SECURITIES AND EXCHANGE COMMISSION
                             WASHINGTON, D.C. 20549

                                  SCHEDULE 13D
                                 (RULE 13D-101)

             INFORMATION TO BE INCLUDED IN STATEMENTS FILED PURSUANT
            TO RULE 13d-1(a) AND AMENDMENTS THERETO FILED PURSUANT TO
                                  RULE 13d-2(a)

                    UNDER THE SECURITIES EXCHANGE ACT OF 1934

                              CORECOMM HOLDCO, INC.
                     ---------------------------------------
                                (Name of Issuer)

                     COMMON STOCK, PAR VALUE $0.01 PER SHARE
                     ---------------------------------------
                         (Title of Class of Securities)
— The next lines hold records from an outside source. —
Relaxed surfaces of Zn3Cu4Ga2 (P4/mmm)

Miller indices refer to the conventional cell with roughly a = 2.9 Å, c = 14.6 Å. A slab's termination, or an adsorbate's site, needn't be the most stable one. Unless it was free, the lattice is the bulk crystal's, which may come from another functional.

A (104) slab (20 Cu, 10 Ga and 15 Zn atoms), relaxed in r2SCAN with the first 15 atoms held:
45
Lattice="2.8797 0 0 0 18.5572 0 0 0 24.7073" pbc="T T F"
Zn 0 9.069 10.503
Cu 1.44 6.965 10.673
Ga 0 4.886 10.864
Ga 0 1.158 11.586
Cu 1.44 17.637 11.776
Zn 0 15.532 11.947
Cu 1.44 13.48 12.159
Zn 0 11.407 12.354
Cu 1.44 9.334 12.549
Zn 0 7.282 12.761
Cu 1.44 5.177 12.931
Ga 0 3.099 13.122
Ga 0 17.928 13.843
Cu 1.44 15.849 14.034
Zn 0 13.745 14.205
Zn 0 0.514 7.297
Ga 0 4.606 7.343
Cu 1.44 2.586 7.384
Zn 0 15.01 7.711
Cu 1.44 17.064 7.714
Zn 0 10.946 8.122
Cu 1.44 12.997 8.084
Ga 0 6.87 8.459
Cu 1.44 8.907 8.459
Ga 0 2.845 9.448
Cu 1.44 0.789 9.499
Zn 0 17.27 9.716
Cu 1.44 15.21 9.877
Zn 0 13.157 10.112
Cu 1.44 11.098 10.268
Cu 1.44 11.716 14.44
Zn 0 9.657 14.595
Cu 1.44 7.604 14.83
Zn 0 5.544 14.991
Cu 1.44 3.468 15.209
Ga 0 1.411 15.26
Cu 1.44 13.907 16.248
Ga 0 15.944 16.249
Cu 1.44 9.817 16.623
Zn 0 11.868 16.585
Cu 1.44 5.75 16.993
Zn 0 7.804 16.997
Cu 1.44 1.67 17.323
Zn 0 3.743 17.41
Ga 0 18.208 17.365

A (105) slab (24 Cu, 12 Ga and 18 Zn atoms), relaxed in r2SCAN with the first 18 atoms held:
54
Lattice="2.8797 0 0 0 20.4696 0 0 0 24.6803" pbc="T T F"
Ga 0 1.999 11.164
Cu 1.44 4.086 11.203
Zn 0 6.196 11.266
Cu 1.44 8.259 11.282
Zn 0 10.341 11.317
Cu 1.44 12.423 11.352
Zn 0 14.486 11.367
Cu 1.44 16.597 11.43
Ga 0 18.684 11.47
Ga 0 20.443 13.211
Cu 1.44 2.06 13.25
Zn 0 4.171 13.313
Cu 1.44 6.233 13.329
Zn 0 8.316 13.364
Cu 1.44 10.398 13.398
Zn 0 12.461 13.414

                                   21869T102
                     ---------------------------------------
                                 (CUSIP Number)

                           Michael C. Forman, Esquire
                 Klehr, Harrison, Harvey, Branzburg & Ellers LLP
                             260 South Broad Street
                             Philadelphia, PA 19102
                                 (215) 569-4284
                -------------------------------------------------
                  (Name, Address and Telephone Number of Person
                Authorized to Receive Notices and Communications)

                                  JULY 1, 2002
                -------------------------------------------------
             (Date of Event Which Requires Filing of This Statement)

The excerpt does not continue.